* [PROBLEM TO WORK ON]: Return all the lines below in which the string "another" appears.

* [SUPPLIED ENTRIES]:
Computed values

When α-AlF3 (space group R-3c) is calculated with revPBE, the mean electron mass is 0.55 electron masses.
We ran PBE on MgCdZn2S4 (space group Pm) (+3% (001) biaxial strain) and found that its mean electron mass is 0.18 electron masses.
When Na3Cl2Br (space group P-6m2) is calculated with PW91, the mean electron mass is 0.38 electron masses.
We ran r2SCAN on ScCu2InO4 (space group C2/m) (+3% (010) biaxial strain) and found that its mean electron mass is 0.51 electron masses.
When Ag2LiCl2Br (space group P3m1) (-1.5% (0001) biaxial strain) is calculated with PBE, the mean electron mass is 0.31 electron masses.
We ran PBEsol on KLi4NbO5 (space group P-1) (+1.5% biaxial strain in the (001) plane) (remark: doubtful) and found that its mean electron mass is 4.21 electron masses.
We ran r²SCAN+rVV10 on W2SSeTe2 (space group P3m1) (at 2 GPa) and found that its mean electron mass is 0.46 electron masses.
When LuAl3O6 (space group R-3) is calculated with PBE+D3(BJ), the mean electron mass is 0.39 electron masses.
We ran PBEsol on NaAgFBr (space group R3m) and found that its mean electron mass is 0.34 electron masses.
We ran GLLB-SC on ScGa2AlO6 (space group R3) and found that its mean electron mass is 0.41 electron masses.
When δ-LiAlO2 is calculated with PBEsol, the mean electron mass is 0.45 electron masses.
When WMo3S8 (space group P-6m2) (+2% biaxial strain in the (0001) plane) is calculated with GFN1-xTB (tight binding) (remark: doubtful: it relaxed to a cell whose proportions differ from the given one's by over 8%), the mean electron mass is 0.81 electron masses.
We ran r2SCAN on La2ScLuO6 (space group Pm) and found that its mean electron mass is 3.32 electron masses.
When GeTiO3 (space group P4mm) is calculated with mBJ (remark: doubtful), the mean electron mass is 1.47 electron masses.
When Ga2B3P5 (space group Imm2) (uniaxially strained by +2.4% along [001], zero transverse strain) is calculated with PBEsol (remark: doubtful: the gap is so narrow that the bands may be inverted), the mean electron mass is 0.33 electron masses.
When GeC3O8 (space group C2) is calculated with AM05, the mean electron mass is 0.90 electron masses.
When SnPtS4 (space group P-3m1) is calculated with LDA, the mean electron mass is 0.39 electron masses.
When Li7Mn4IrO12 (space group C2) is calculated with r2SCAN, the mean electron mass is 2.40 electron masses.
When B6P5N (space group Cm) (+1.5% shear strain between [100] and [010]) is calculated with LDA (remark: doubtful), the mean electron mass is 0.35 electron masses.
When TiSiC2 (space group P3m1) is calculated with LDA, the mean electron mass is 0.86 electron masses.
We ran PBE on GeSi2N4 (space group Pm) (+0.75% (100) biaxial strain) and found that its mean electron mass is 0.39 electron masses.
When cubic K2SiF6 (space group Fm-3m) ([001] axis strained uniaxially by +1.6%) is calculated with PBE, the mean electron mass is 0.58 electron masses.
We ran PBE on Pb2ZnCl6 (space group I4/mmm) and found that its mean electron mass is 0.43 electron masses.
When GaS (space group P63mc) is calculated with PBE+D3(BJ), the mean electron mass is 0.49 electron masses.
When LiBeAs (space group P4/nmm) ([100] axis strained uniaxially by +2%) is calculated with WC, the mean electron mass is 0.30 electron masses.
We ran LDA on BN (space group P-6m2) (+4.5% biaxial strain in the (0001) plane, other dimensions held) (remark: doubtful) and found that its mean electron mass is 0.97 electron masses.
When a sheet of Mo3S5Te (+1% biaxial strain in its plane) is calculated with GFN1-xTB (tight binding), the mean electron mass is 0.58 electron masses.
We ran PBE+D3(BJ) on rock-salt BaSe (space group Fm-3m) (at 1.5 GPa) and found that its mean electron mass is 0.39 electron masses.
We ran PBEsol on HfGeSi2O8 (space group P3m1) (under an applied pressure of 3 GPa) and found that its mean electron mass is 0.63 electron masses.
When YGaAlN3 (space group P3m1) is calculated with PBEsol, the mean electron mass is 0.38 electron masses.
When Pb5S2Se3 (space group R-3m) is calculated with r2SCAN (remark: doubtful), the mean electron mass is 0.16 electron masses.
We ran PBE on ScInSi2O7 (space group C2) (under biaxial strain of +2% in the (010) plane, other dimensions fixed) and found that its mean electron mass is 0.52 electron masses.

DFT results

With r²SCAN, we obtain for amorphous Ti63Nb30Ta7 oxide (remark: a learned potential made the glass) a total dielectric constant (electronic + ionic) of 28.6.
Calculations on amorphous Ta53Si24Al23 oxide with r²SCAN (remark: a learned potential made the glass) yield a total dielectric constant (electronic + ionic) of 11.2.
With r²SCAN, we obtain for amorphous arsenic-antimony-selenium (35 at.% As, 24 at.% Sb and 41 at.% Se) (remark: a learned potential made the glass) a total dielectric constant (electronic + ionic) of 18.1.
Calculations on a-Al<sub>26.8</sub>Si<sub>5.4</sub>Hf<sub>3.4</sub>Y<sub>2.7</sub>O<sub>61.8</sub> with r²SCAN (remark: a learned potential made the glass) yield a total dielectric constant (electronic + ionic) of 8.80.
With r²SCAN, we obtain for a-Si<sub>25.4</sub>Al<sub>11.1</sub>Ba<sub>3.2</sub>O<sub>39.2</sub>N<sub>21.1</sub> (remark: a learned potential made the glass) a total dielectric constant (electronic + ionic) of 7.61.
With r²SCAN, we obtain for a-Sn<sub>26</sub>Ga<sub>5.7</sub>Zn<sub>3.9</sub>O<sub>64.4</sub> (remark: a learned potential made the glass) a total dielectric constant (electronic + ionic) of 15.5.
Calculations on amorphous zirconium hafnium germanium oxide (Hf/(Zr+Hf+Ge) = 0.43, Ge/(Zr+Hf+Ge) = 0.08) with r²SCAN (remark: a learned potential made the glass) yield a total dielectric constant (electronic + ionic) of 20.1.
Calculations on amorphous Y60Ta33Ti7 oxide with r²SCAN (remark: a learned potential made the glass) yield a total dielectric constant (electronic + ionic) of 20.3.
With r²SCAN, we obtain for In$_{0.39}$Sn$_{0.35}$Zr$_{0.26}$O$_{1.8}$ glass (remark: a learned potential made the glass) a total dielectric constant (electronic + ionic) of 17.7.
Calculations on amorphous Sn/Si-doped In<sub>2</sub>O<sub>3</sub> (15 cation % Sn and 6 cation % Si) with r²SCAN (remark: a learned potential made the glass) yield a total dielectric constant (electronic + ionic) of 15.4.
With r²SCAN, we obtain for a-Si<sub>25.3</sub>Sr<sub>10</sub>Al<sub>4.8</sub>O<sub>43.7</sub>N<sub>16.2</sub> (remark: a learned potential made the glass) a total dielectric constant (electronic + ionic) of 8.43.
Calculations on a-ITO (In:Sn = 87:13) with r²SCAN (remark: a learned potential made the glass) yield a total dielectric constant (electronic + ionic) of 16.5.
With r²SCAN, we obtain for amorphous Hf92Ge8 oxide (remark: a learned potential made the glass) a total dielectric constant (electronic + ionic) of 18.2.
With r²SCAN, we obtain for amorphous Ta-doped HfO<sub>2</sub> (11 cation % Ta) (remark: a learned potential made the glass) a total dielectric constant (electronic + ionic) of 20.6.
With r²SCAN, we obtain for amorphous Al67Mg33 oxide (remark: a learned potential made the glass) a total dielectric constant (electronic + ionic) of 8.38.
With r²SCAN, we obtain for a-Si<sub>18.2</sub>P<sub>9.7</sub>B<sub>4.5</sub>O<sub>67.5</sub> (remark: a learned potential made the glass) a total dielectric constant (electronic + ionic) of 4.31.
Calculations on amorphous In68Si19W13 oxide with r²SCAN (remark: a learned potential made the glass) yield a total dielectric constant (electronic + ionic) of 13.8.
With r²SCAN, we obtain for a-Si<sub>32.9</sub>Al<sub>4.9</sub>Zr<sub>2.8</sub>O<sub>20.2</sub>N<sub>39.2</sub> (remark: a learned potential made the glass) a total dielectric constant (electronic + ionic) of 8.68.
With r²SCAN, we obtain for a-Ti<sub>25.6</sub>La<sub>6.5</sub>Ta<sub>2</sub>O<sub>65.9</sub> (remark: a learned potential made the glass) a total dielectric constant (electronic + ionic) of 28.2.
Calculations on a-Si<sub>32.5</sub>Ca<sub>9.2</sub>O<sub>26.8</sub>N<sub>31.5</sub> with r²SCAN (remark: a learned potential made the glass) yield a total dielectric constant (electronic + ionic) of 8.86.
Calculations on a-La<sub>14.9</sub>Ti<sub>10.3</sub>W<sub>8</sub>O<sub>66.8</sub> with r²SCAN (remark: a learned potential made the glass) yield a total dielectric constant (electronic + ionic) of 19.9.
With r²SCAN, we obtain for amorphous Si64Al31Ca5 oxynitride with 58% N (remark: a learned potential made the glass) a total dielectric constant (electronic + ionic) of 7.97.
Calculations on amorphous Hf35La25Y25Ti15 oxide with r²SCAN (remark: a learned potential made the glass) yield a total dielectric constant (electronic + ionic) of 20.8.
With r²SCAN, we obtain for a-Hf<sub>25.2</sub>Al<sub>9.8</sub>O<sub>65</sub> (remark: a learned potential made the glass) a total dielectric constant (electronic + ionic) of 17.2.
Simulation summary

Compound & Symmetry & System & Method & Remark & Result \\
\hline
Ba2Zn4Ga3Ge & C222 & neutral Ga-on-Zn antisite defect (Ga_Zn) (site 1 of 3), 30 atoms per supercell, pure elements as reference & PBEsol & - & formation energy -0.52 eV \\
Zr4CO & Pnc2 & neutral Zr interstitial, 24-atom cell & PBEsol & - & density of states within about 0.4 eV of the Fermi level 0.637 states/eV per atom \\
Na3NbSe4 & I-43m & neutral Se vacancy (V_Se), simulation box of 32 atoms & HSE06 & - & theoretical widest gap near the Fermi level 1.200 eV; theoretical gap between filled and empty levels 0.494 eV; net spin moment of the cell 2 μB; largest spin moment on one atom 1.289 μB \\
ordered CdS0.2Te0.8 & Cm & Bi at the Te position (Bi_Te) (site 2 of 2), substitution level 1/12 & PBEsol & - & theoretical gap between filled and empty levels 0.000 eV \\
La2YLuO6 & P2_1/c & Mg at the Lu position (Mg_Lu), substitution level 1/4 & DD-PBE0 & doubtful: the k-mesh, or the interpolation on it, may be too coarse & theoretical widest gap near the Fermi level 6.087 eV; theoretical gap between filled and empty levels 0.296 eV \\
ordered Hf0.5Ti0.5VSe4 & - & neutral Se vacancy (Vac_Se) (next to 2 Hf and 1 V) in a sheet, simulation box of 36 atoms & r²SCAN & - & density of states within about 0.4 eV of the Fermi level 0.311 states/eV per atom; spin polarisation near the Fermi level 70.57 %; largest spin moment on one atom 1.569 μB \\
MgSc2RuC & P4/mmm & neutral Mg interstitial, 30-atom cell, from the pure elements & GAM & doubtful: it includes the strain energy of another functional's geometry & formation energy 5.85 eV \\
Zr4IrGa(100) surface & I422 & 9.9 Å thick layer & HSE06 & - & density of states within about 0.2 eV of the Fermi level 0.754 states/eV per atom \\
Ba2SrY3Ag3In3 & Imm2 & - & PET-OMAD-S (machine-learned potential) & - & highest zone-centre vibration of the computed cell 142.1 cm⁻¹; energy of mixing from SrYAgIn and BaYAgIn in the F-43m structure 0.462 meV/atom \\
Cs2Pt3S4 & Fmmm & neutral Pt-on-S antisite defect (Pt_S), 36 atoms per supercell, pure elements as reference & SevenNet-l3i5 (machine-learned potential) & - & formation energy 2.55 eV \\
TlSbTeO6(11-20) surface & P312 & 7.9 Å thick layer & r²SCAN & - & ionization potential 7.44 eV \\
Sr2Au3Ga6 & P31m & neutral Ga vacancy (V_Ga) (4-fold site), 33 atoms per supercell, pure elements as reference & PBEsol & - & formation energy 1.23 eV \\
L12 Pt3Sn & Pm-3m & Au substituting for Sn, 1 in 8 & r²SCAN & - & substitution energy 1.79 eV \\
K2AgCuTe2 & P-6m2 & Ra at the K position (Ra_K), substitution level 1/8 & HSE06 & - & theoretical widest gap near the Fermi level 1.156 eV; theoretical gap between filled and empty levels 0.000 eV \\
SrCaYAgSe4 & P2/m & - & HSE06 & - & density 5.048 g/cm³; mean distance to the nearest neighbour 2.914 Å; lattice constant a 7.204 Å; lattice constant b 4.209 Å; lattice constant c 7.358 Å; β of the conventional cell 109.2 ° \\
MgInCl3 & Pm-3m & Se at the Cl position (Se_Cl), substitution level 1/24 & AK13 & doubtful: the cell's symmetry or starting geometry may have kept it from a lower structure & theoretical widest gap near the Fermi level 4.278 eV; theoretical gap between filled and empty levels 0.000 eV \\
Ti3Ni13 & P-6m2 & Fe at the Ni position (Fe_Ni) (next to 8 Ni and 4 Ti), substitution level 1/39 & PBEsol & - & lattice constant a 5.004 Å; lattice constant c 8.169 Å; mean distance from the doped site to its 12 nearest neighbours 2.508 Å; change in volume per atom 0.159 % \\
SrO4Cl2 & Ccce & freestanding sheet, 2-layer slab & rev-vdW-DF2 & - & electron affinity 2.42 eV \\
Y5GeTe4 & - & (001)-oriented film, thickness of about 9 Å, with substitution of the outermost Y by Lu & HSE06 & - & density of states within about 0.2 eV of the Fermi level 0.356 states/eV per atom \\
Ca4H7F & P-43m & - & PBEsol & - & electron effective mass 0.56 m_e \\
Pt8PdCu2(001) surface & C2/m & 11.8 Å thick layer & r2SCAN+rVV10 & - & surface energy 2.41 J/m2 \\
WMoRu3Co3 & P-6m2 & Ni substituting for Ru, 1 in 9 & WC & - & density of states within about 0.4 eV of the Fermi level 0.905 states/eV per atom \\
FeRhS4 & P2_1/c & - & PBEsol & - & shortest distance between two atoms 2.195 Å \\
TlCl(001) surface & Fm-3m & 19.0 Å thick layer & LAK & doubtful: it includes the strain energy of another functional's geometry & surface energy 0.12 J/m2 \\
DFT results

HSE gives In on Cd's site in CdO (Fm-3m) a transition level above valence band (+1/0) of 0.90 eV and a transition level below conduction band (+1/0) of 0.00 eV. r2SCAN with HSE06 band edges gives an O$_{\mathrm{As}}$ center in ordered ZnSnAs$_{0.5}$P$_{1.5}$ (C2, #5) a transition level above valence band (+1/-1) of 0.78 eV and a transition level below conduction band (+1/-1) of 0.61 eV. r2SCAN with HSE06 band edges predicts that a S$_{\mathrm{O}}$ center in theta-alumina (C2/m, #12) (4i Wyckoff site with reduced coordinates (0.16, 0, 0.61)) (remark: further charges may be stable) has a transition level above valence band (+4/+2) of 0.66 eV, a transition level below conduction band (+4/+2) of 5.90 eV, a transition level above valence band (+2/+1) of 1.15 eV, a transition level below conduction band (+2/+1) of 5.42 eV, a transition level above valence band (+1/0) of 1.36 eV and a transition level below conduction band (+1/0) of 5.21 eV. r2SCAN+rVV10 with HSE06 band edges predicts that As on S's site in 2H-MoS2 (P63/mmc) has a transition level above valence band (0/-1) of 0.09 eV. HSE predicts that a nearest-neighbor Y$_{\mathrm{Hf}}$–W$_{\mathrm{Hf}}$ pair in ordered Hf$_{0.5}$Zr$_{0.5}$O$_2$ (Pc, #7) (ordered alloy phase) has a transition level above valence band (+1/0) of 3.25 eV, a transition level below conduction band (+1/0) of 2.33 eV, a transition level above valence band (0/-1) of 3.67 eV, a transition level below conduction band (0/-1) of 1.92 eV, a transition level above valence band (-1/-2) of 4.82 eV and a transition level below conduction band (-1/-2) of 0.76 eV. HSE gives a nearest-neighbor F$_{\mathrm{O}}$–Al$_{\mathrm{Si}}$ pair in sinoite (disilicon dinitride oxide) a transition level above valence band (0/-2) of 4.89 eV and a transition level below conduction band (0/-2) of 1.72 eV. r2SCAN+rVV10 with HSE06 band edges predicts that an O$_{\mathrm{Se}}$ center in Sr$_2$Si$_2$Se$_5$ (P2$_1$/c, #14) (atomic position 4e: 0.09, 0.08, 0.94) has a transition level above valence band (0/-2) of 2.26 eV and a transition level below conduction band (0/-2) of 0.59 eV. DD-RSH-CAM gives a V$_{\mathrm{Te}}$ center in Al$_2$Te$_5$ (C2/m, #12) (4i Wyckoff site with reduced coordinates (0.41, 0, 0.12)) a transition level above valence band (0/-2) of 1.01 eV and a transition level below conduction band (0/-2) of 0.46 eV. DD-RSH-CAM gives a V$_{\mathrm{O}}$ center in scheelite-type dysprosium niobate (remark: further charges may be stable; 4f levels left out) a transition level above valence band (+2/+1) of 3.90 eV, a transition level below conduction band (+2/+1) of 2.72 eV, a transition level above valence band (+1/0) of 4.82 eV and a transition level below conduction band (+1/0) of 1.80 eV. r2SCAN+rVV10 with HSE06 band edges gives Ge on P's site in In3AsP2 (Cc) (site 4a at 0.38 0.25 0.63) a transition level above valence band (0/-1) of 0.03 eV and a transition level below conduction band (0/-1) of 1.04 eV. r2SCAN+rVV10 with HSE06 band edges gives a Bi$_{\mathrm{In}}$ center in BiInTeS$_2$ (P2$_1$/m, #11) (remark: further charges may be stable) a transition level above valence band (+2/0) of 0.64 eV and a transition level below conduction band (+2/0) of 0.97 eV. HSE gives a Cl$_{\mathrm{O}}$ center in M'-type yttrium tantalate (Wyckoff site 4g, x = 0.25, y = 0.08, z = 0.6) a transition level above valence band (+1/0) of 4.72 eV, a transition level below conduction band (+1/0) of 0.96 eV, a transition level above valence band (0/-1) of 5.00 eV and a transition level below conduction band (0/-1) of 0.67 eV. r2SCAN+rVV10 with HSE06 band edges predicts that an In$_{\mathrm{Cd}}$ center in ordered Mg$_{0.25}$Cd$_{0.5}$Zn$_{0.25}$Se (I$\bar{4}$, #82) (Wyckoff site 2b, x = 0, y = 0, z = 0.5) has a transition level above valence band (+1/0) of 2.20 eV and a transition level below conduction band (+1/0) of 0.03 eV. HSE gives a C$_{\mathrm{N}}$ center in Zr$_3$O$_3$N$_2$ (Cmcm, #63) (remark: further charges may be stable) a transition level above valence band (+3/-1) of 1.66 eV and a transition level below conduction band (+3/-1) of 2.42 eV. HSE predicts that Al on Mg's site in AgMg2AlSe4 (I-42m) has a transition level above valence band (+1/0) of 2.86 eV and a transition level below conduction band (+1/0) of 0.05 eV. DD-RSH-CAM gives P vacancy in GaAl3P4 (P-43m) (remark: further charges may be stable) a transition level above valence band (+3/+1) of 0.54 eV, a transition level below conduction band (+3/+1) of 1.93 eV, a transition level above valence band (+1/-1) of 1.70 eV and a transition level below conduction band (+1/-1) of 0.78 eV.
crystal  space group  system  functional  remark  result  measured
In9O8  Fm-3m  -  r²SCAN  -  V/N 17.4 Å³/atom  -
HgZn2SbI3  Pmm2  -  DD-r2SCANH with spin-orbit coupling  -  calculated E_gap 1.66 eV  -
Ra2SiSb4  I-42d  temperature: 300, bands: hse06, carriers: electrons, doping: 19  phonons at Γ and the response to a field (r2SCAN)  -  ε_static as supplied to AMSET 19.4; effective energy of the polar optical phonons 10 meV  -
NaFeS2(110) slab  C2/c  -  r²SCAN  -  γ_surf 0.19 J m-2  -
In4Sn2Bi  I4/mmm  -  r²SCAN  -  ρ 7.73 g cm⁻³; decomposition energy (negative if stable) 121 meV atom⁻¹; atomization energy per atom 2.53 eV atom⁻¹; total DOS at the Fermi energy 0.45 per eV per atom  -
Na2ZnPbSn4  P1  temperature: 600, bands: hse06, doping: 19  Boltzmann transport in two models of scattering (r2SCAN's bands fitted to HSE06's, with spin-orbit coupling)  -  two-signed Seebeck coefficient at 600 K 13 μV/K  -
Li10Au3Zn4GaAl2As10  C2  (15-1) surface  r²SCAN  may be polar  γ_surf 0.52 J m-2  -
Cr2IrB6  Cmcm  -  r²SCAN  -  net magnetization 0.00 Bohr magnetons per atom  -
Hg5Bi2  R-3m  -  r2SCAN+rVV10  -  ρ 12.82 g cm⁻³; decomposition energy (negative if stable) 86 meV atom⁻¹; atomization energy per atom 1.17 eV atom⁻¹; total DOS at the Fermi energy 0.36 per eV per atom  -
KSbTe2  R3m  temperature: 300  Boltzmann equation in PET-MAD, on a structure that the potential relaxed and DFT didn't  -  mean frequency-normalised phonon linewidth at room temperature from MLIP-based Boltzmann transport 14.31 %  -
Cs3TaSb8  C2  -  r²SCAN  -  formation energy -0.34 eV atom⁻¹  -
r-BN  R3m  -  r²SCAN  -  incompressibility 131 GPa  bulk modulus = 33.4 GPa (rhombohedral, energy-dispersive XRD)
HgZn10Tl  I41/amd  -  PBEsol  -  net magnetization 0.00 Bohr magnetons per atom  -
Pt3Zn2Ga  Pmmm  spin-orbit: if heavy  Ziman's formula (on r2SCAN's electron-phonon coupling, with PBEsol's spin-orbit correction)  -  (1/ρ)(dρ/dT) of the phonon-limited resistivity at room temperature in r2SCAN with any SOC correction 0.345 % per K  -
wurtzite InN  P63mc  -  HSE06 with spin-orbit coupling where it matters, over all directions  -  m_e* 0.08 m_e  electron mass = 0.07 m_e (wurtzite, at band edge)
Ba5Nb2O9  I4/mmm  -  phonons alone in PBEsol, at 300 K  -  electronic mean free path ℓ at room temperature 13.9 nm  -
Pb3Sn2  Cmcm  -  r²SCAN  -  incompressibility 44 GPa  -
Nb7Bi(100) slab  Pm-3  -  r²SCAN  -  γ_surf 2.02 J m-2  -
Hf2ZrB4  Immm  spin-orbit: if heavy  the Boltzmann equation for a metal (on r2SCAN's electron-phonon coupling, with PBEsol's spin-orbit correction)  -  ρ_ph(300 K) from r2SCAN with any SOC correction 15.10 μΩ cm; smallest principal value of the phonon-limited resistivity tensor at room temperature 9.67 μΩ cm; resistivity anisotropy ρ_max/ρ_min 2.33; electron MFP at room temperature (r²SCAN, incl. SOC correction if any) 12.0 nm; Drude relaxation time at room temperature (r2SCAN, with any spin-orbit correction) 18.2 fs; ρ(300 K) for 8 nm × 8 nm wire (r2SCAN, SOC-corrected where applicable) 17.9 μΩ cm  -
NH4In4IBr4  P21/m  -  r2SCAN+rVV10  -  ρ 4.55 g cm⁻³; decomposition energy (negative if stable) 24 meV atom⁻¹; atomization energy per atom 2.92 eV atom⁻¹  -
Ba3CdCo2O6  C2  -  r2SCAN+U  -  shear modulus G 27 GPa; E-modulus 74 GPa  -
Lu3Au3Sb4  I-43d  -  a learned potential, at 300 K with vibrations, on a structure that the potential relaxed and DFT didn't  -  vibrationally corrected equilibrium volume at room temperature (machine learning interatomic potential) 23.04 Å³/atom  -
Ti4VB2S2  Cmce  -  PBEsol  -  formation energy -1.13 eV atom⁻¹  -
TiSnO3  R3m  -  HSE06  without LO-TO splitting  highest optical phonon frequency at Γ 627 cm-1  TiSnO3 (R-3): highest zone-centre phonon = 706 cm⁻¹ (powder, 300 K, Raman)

* [OUTPUT OF THE EXERCISE]:
MgSc2RuC & P4/mmm & neutral Mg interstitial, 30-atom cell, from the pure elements & GAM & doubtful: it includes the strain energy of another functional's geometry & formation energy 5.85 eV \\
TlCl(001) surface & Fm-3m & 19.0 Å thick layer & LAK & doubtful: it includes the strain energy of another functional's geometry & surface energy 0.12 J/m2 \\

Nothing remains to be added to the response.